Etiquette is not Law
Unlike law, etiquette doesn’t apply to all cases of one’s conduct. It applies only in certain circumstances, where appropriate.
Etiquette is not Rule
Whereas a rule permits only certain kinds of behavior (e.g., speaking after being called upon) while forbidding other kinds (e.g., no running in the halls), etiquette makes no such commands and issues no directives. It’s of the form: ‘A well-mannered person would do or say something like X in circumstances such as Y…’ Or: ‘When P is the case, it would be a good thing to do Q….’
Etiquette is not a Set of Pet Peeves
Etiquette is broader, more general, and more reasonable than any set of pet peeves. Someone may have a pet peeve that all guests fold the bathroom towel this way, then that, and then hang the towel just so. This kind of thing would not make sense in a book of etiquette.
A Definition of Airbnb Etiquette
Airbnb Etiquette is a general yet not universal, reasonable (non-arbitrary) set of guidelines that draw the perceptive guest’s attention to the salient features of a given situation, where some action would be appropriate to perform.
1. A gift may be offered in the beginning or in the end of the stay, but in either case it would be best if it were well-suited for the person, showing him that you ‘got’ him, showing her that you ‘got’ the space.
2. It’s a good idea to give advanced notice of when you’ll arrive. Perhaps twice: once when you’re leaving and a second time when you’re an hour or so (i.e., an appropriate proximate distance) away.
3. It’s highly salutary for a host to greet her guests either upon arrival or early the following day in order to make the guest(s) feel welcome.
4. A small touch of grace goes a long way: not cookies left on the counter but honey held in hand; not a text message with smiley icons but a friendly phone call; not a phone call but a gentle smile appearing after a gentle knock on the door.
5. Any effortless way of making something more beautiful or significant needn’t be overlooked. A goodbye note may be a decorous, not-overdone collage made from feathers, snail shells, and pine cones.
6. It’s lovely, when appropriate, to offer to help the host. It’s also lovely for the host to decline with ease.
7. Staying in another’s house is not an excuse for taking what isn’t yours or for ‘trading up,’ swapping your shampoo for theirs.
8. It’s appropriate to leave a space as well off, if not slightly better than, you found it. (Leaving a space dirty and unclean is no good, but so is leaving it overly clean and tidy, as this may be taken as some implicit criticism of the host.)

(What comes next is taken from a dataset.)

the saddle between them wasn't located. They can differ in conformation or in bonding."], "states": [{"state": "saddle 1", "is": "a saddle", "energy_eV": -0.92, "lengths_Å": {"Al65–C70": 2.87, "Al65–Cu64": 2.66, "C70–Cu64": 2.09}, "imaginary_wavenumber_per_cm": 31, "bonded_neighbours_Å": {"Cu64": "C70 2.09, 9 Cu at 2.47 to 2.64, Al65 2.66", "Al65": "C66 1.97, C74 1.97, Cu49 2.50, Cu52 2.59, Cu64 2.66", "C70": "H71 1.09, H72 1.10, H73 1.11, Cu64 2.09, Cu59 2.28"}, "bader_charges_e": {"Cu64": 0.02, "Al65": 2.11, "C70": -0.39, "sum over the atoms from the gas": 0.26}, "loewdin_charges_e": {"Cu64": 0.47, "Al65": 0.39, "C70": -0.92, "mean of all atoms": 0.19}, "work_function_eV": 4.5, "dipole_e_Å": 0.21, "other_bonds_since_the_reactants": "Cu49–Al65, Cu52–Al65 and Cu59–C70 formed"}, {"state": "the path's end", "is": "a minimum", "energy_eV": -1.12, "lengths_Å": {"Al65–C70": 4.55, "Al65–Cu64": 3.67, "C70–Cu64": 2.22}, "bonded_neighbours_Å": {"Cu64": "C70 2.22, 9 Cu at 2.50 to 2.56", "Al65": "C74 1.97, C66 1.97, Cu53 2.53, Cu52 2.57, Cu49 2.64", "C70": "H72 1.10, H73 1.10, H71 1.10, Cu60 2.18, Cu59 2.21, Cu64 2.22"}, "bader_charges_e": {"Cu64": 0.14, "Al65": 2.07, "C70": -0.42, "sum over the atoms from the gas": 0.22}, "loewdin_charges_e": {"Cu64": 0.39, "Al65": 0.32, "C70": -0.95, "mean of all atoms": 0.19}, "work_function_eV": 4.48, "dipole_e_Å": 0.23, "other_bonds_since_the_reactants": "Cu49–Al65, Cu52–Al65, Cu53–Al65, Cu59–C70 and Cu60–C70 formed"}], "notes_on_the_results": {"doubts": ["Another proposed path, which might be lower, came to nothing in DFT. The path has a hump, at which no saddle was found."]}}], "rates": {"about": "Rates are by transition-state theory, from each named method's energies on r²SCAN+rVV10's structures, with a value for each temperature. The spread is the range of the methods' logarithms. rev-vdW-DF2 and optB88-vdW are close kin, so their agreement shows little. Gases are ideal, with their translation, rigid rotation, symmetry number and spin. Calculated vibrations are r²SCAN+rVV10's harmonic ones, of the whole molecule and of the surface's light atoms that it engages. A small imaginary one counts as real, and any under 50 cm⁻¹ is raised to that. Every site is taken to cover 0.2 nm², to match the calculated one, to ignore its neighbours and to trap each molecule that strikes it while it's empty. Desorption follows from that by detailed balance. “At once” marks a constant over kT/h, about 10¹³ s⁻¹, where this theory fails and no spread is given. A reaction's rate is how fast an unreacted site is converted for good, if that were its only reaction. A product can fall back until its by-product leaves, or until a further step uses it up, which is assumed to take a second. Only the time that a site spends unreacted is counted, so a rate can exceed that step's. An H atom that splits off an arriving molecule on a metal is assumed not to return. The rate includes the wait for a molecule, so it can't exceed the collisions, and methods that all reach that limit may still differ on the barrier. Tunnelling, other conformers and a weakly bound molecule's free gliding are left out, so the spread isn't the whole error. These are single steps on an ideal face, and not rates of growth.", "celsius": [150, 250, 350, 450], "gas_pressure_Pa": 10, "log10_collisions_with_a_site_per_second": [4.5, 4.4, 4.4, 4.4], "the_whole_molecule": {"vibrations": "calculated", "entropy_of_adsorption_J_per_mol_K_at_250_C_and_1_bar": -169, "desorption": {"log10_prefactor_per_second_at_250_C": 17.0, "arrhenius_activation_energy_eV_at_250_C": {"r²SCAN+rVV10": 1.02, "rev-vdW-DF2": 0.66, "optB88-vdW": 0.69}, "log10_rate_constant_per_second": {"r²SCAN+rVV10": [4.9, 7.2, 8.8, 9.9], "rev-vdW-DF2": [9.2, 10.7, 11.7, 12.4], "optB88-vdW": [8.8, 10.4, 11.5, 12.2], "spread": [4.3, 3.5, 2.9, 2.5]}}, "log10_share_of_sites_taken_if_it_did_not_react": {"r²SCAN+rVV10": [-0.6, -2.8, -4.4, -5.5], "rev-vdW-DF2": [-4.7, -6.3, -7.3, -8.1], "optB88-vdW": [-4.3, -6.0, -7.1, -7.8], "spread": [4.1, 3.5, 2.9, 2.6]}}, "reactions": [{"equation": "AlMe₃ → C₃H₈Al* + H*, by C–H scission", "note": "By r²SCAN+rVV10 at 150 °C its H could return within a second, so its rate holds only if that H is carried off.", "vibrations": "calculated", "over_its_transition_state_from_the_bound_molecule": {"log10_prefactor_per_second_at_250_C": 12.5, "arrhenius_activation_energy_eV_at_250_C": {"r²SCAN+rVV10": 0.86, "rev-vdW-DF2": 0.92, "optB88-vdW": 1.04}, "log10_rate_constant_per_second": {"r²SCAN+rVV10": [2.3, 4.2, 5.6, 6.5], "rev-vdW-DF2": [1.6, 3.7, 5.1, 6.1], "optB88-vdW": [0.1, 2.5, 4.1, 5.3], "spread": [2.2, 1.7, 1.5, 1.2]}}, "log10_reverse_rate_constant_per_second": {"r²SCAN+rVV10": [3.8, 5.7, 7.0, 7.9], "rev-vdW-DF2": [4.8, 6.5, 7.6, 8.5], "optB88-vdW": [4.3, 6.1, 7.3, 8.2], "spread": [1.0, 0.8, 0.6, 0.6]}, "log10_chance_that_a_colliding_molecule_reacts_before_it_leaves": {"r²SCAN+rVV10": [-2.6, -3.0, -3.2, -3.4], "rev-vdW-DF2": [-7.6, -7.1, -6.6, -6.3], "optB88-vdW": [-8.7, -7.9, -7.4, -6.9], "spread": [6.1, 4.9, 4.2, 3.5]}, "log10_rate_per_site_per_second_if_it_were_the_only_reaction": {"r²SCAN+rVV10": [1.7, 1.4, 1.2, 1.0], "rev-vdW-DF2": [-3.1, -2.6, -2.2, -1.9], "optB88-vdW": [-4.2, -3.5, -3.0, -2.6], "spread": [5.9, 4.9, 4.2, 3.6]}}, {"equation": "AlMe₃ → AlMe₂* + Me*", "note": "By r²SCAN+rVV10 at 150 °C its product mostly falls back, so its rate rests on the assumed further step, and would be higher if that is quicker, as when its parts move apart on the metal or one of them desorbs.", "vibrations": "calculated", "over_its_transition_state_from_the_bound_molecule": {"log10_prefactor_per_second_at_250_C": 12.7, "log10_rate_constant_per_second": {"r²SCAN+rVV10": [10.7, 11.1, 11.3, 11.5], "rev-vdW-DF2": [10.7, 11.1, 11.4, 11.6], "optB88-vdW": [10.3, 10.7, 11.1, 11.3], "spread": [0.4, 0.4, 0.3, 0.3]}}, "log10_rate_per_site_per_second_if_it_were_the_only_reaction": {"r²SCAN+rVV10": [0.2, -2.2, -3.8, -5.0], "rev-vdW-DF2": [-4.5, -6.1, -7.1, -7.8], "optB88-vdW": [-4.8, -6.3, -7.3, -8.0], "spread": [5.0, 4.1, 3.5, 3.0]}}]}, "run_times": ["placing of the adsorbate's starts, by geometry alone: 5 s on 4 vCPUs (Intel Xeon).", "relaxations with a learned potential, and not DFT, 2 runs (77 atoms): 3 to 30 s each on one shared H100.", "anneals by molecular dynamics, and relaxations with a learned potential, and not DFT, 3 runs (77 atoms): 32 to 73 s each on one shared H100.", "search for poses with the learned potential PET-MAD-S 1.6.0 and D3 (77 atoms): 1,026 s on 16 vCPUs (Intel Xeon).", "r²SCAN+rVV10 relaxation, with the learned potential PET-MAD choosing the steps, 10 runs (64 to 77 atoms): 83 to 1,231 s each on 16 vCPUs (AMD EPYC, Intel Xeon).", "r²SCAN+rVV10 single point, with a search for lower electronic states, 13 runs (64 to 77 atoms): 494 to 2,653 s each on 16 vCPUs (AMD EPYC, Intel Xeon).", "r²SCAN+rVV10 relaxation of a molecule in the DFT code, with the learned potential PET-MAD choosing the steps (13 atoms): 24 s on 8 vCPUs (AMD EPYC).", "r²SCAN+rVV10 single point of a molecule in the DFT code, with a search for lower electronic states (13 atoms): 30 s on 8 vCPUs (AMD EPYC).", "search for the step's paths with the learned potential PET-MAD and D3(BJ), 2 runs (77 atoms): 1,231 to 2,590 s each on 32 vCPUs (AMD EPYC).", "r²SCAN+rVV10 search for saddles and their ends in the DFT code, with the learned potential PET-MAD choosing the steps, 2 runs (77 atoms): 5,455 to 8,299 s each on 32 vCPUs (AMD EPYC, Intel Xeon).", "rev-vdW-DF2 single point of a molecule in the DFT code, with a search for lower electronic states (13 atoms): 16 s on 8 vCPUs (AMD EPYC).", "optB88-vdW single point of a molecule in the DFT code, with a search for lower electronic states (13 atoms): 21 s on 8 vCPUs (AMD EPYC).", "RPBE single point of a molecule in the DFT code, with a search for lower electronic states (13 atoms): 23 s on 8 vCPUs (Intel Xeon).", "rev-vdW-DF2 single point, with a search for lower electronic states, 2 runs (64 to 77 atoms): 218 to 502 s each on 16 vCPUs (AMD EPYC).", "optB88-vdW single point, with a search for lower electronic states, 2 runs (64 to 77 atoms): 267 to 295 s each on 16 vCPUs (AMD EPYC).", "RPBE single point, with a search for lower electronic states, 2 runs (64 to 77 atoms): 198 to 350 s each on 16 vCPUs (AMD EPYC, Intel Xeon).", "rev-vdW-DF2 single points on 6 structures in the DFT code, with a search for lower electronic states (77 atoms): 3,978 s on 16 vCPUs (Intel Xeon).", "optB88-vdW single points on 6 structures in the DFT code, with a search for lower electronic states (77 atoms): 2,235 s on 16 vCPUs (AMD EPYC).", "RPBE single points on 6 structures in the DFT code, with a search for lower electronic states (77 atoms): 2,434 s on 16 vCPUs (AMD EPYC).", "rev-vdW-DF2 single points on 3 structures in the DFT code, with a search for lower electronic states (77 atoms): 1,102 s on 16 vCPUs (AMD EPYC).", "optB88-vdW single points on 3 structures in the DFT code, with a search for lower electronic states (77 atoms): 1,463 s on 16 vCPUs (Intel Xeon).", "RPBE single points on 3 structures in the DFT code, with a search for lower electronic states (77 atoms): 829 s on 16 vCPUs (AMD EPYC).", "r²SCAN+rVV10 force constants by finite differences in the DFT code, 15 runs (77 atoms): 837 to 3,138 s each on 16 vCPUs (AMD EPYC, Intel Xeon).", "r²SCAN+rVV10 force constants by finite differences in the DFT code (13 atoms): 351 s on 8 vCPUs (AMD EPYC)."]}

9. It’s good neither to understay one’s welcome (thereby making the host think that you’re fleeing) nor to overstay it (thereby becoming a burden). Saying goodbye at the right time may feel as if it were one moment too early: the host would have liked it if you could have stayed a bit longer and wishes for you to return anytime you like while the guest holds no grudges or ill will toward the host. Everyone parts on friendly terms.